*TASKS*
A. Use the text on the faculty union vote to answer these questions.
(i) How much do full-time faculty pay a month under current representation?
(ii) For how many years has the IFA's legal firm been working with Independent Faculty Unions, according to Paiano?
(iii) On what date was the flier found in faculty mailboxes?
B. Decide whether each statement below agrees with the text on the faculty union vote. Reply yes or no to each, and quote the deciding words exactly.
(i) The IFA proposes to charge part-time instructors $20.76.
(ii) The California Community College Independents include the Grossmont-Cuyamaca Community College District.
(iii) Full-time faculty at SWC outnumber part-time adjuncts.

*TEXT*
------------------------------------
Under current representation, full-time faculty pay $97.30 a month and the part-time faculty pay $20.76 a month. The IFA proposes to charge full-time professors $45 and the part-time instructors $5.
Paiano contends that an independent union will create a larger war chest for the college because its dues will not leave the district.
When the money goes to Burlingame it does not disappear, Mazzarella said, and CTA gives the union support that an independent union could not. CTA provides information that is "top notch," trained professionals who know the ins and outs of the community college system, and a team of lawyers that can protect faculty. She said she recently had to call on the CTA for help and has used its assistance many times in the past.
CTA provides training for negotiating, wrote SCEA member and SWC English Professor Andrew Rempt, in a global e-mail. Rempt questioned the representation of the proposed independent union.
"What have any of the members of the IFA done to prepare themselves for stepping into the enormous shoes of the SCEA?" Rempt wrote.
Several SCEA negotiators have attended interest-based bargaining seminars, Rempt said. He questioned how IFA negotiators would compete.
Paiano said that the IFA has an excellent legal firm that has done well against the CTA and has represented other faculty in dealing with districts. The legal firm is well versed in Independent Faculty Unions, which it has been working with for 16 years, he said.
Paiano and Stroh have both worked on at least one SCEA negotiating team and both said they believe they can do a better job negotiating than SCEA, Paiano said.
Rempt said an independent union will not be a strong lobbyist for education legislation in Sacramento and that it was irresponsible for SWC faculty to have other people lobbying for SWC at a state level without SWC's support, said Rempt.
Joan Stroh, SWC chair for computer information systems, said the IFA would not be on its own, but part of a larger organization called the California Community College Independents (CCCI) which has 13 community college districts under it, including the neighboring Grossmont-Cuyamaca Community College District.
IFA supporters point out the state's split of Proposition 98 to show CTA's loyalty to K-12. Eleven percent of the millions provided by proposition are supposed to go to community colleges, Paiano said. He said that in the last twenty years community colleges have received the proper 11 percent allocation only once. He contends that the CTA never agitated in the college's favor.
"They're working against us," he said.
The California Community College Initiative, which is on the February 2008 ballot proposing to lower community college tuition from $20 to $15 is another example of CTA's overarching loyalty to K-12, said Stroh.
But SCEA officials said the initiative is not as clear-cut an issue as IFA proponents believe. They said that IFA's dragging it into this vote is a "red herring."
Part-time adjuncts at SWC outnumber full-time faculty 3 to 1 and they have the power to swing the vote. A flier found in faculty mailboxes on Oct. 3 read, "We, the part-time faculty of Southwestern College, know that you need our votes in the upcoming PERB election."
------------------------------------
*GIVEN INFORMATION*

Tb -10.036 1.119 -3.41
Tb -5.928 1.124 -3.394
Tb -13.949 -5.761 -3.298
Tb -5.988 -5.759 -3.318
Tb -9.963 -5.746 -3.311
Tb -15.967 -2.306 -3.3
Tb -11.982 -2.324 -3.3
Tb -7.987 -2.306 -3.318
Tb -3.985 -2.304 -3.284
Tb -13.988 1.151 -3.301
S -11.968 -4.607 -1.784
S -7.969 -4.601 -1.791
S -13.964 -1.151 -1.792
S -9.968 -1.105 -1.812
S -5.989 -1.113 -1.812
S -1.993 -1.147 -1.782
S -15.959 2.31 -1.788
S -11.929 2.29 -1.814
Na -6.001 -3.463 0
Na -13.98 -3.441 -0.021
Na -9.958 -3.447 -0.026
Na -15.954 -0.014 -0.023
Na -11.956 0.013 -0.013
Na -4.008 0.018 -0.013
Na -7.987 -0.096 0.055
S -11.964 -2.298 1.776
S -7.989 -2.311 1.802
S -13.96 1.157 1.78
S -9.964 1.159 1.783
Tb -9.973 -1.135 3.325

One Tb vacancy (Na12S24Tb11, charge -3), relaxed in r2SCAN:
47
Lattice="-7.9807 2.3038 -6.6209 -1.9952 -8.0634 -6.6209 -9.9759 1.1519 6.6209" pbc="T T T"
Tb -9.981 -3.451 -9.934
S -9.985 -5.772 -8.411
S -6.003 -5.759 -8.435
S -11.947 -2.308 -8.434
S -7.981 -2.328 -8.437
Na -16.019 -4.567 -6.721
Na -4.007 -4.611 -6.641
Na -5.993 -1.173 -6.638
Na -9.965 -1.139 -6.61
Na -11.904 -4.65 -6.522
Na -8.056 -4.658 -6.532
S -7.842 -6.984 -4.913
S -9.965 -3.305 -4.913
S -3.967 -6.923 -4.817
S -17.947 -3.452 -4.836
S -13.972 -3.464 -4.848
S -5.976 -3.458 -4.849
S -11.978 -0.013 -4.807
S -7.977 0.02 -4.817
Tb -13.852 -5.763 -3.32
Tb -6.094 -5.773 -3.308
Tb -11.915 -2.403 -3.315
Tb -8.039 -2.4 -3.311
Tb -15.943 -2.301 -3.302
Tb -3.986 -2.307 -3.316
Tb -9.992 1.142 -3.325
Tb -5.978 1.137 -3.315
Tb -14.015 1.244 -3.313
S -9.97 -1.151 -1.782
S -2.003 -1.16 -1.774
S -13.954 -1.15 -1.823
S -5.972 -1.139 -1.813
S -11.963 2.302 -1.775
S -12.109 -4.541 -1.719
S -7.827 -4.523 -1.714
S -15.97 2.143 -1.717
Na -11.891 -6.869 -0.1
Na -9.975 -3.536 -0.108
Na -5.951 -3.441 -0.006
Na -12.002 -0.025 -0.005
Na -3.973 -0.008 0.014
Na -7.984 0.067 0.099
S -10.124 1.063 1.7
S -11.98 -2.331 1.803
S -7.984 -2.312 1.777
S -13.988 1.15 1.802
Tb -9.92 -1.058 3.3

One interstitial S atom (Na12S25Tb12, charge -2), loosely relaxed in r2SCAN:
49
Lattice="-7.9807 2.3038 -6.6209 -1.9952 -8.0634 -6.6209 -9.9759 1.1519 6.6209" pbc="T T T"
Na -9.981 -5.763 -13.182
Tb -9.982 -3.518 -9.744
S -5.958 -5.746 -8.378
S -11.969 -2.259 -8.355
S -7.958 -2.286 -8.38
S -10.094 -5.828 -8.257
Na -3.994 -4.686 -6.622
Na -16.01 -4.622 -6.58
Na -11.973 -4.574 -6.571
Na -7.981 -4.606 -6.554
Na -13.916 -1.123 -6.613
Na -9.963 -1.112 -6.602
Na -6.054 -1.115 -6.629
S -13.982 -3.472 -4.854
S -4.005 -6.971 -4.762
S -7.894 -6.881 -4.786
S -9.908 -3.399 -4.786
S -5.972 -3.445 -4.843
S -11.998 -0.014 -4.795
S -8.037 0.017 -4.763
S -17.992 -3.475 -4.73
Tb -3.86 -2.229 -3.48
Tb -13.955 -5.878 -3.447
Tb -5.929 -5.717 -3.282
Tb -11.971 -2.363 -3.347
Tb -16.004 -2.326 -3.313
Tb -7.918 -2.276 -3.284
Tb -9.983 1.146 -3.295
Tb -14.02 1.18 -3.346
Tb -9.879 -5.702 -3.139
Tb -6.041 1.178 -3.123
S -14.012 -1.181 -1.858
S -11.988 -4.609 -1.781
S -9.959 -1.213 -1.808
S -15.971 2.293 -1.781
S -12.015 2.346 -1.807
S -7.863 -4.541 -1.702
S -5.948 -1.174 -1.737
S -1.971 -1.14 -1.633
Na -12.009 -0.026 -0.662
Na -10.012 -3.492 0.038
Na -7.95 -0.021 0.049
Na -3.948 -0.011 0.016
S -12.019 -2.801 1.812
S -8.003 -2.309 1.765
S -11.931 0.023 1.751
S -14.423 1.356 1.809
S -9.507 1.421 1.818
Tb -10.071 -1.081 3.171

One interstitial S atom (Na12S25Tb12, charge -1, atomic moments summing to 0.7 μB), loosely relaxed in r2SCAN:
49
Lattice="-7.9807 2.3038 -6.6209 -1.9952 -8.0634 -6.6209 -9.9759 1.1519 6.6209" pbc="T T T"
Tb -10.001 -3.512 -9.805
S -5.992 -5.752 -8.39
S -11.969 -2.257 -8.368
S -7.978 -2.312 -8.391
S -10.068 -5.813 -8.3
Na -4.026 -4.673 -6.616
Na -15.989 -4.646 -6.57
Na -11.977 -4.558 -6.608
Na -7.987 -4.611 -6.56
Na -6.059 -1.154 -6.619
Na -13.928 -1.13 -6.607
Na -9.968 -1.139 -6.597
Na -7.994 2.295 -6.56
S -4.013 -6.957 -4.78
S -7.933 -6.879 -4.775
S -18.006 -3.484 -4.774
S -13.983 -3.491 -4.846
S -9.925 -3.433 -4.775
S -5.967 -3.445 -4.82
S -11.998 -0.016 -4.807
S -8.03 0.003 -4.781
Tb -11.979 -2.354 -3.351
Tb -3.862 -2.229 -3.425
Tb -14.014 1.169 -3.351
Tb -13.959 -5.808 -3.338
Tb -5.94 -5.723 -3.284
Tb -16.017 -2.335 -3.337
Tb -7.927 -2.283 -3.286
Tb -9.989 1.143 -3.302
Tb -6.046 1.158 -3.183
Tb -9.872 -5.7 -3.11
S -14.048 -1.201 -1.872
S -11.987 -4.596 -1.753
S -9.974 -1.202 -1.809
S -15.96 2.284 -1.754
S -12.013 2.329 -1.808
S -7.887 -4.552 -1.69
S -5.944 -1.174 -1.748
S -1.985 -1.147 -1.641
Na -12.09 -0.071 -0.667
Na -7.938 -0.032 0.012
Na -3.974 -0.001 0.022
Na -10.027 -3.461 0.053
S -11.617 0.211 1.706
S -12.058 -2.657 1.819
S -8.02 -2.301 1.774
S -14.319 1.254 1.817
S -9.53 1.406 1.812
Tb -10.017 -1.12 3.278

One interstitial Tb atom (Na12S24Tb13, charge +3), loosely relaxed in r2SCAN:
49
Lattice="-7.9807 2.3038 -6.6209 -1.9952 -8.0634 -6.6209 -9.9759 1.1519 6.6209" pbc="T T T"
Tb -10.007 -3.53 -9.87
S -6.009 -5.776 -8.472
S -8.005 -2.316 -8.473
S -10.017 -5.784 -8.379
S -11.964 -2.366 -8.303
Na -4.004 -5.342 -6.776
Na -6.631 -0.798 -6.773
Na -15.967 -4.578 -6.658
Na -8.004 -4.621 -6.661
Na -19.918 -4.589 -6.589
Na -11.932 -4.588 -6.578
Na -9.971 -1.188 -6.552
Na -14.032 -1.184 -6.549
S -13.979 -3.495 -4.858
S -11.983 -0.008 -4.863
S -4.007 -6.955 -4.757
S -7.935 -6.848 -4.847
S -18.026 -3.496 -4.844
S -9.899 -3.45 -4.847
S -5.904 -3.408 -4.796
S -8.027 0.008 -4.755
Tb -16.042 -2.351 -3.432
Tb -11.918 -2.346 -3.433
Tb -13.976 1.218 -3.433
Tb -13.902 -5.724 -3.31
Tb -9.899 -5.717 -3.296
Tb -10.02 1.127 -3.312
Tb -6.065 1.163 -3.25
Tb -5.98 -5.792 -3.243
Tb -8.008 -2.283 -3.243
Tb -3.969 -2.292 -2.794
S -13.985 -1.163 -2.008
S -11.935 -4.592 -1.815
------------------------------------
*RESULTS BY TASK*
A.
(i) $97.30 a month.
(ii) 16 years.
(iii) Oct. 3.

B.
(i) No: "The IFA proposes to charge full-time professors $45 and the part-time instructors $5."
(ii) Yes: "which has 13 community college districts under it, including the neighboring Grossmont-Cuyamaca Community College District."
(iii) No: "Part-time adjuncts at SWC outnumber full-time faculty 3 to 1"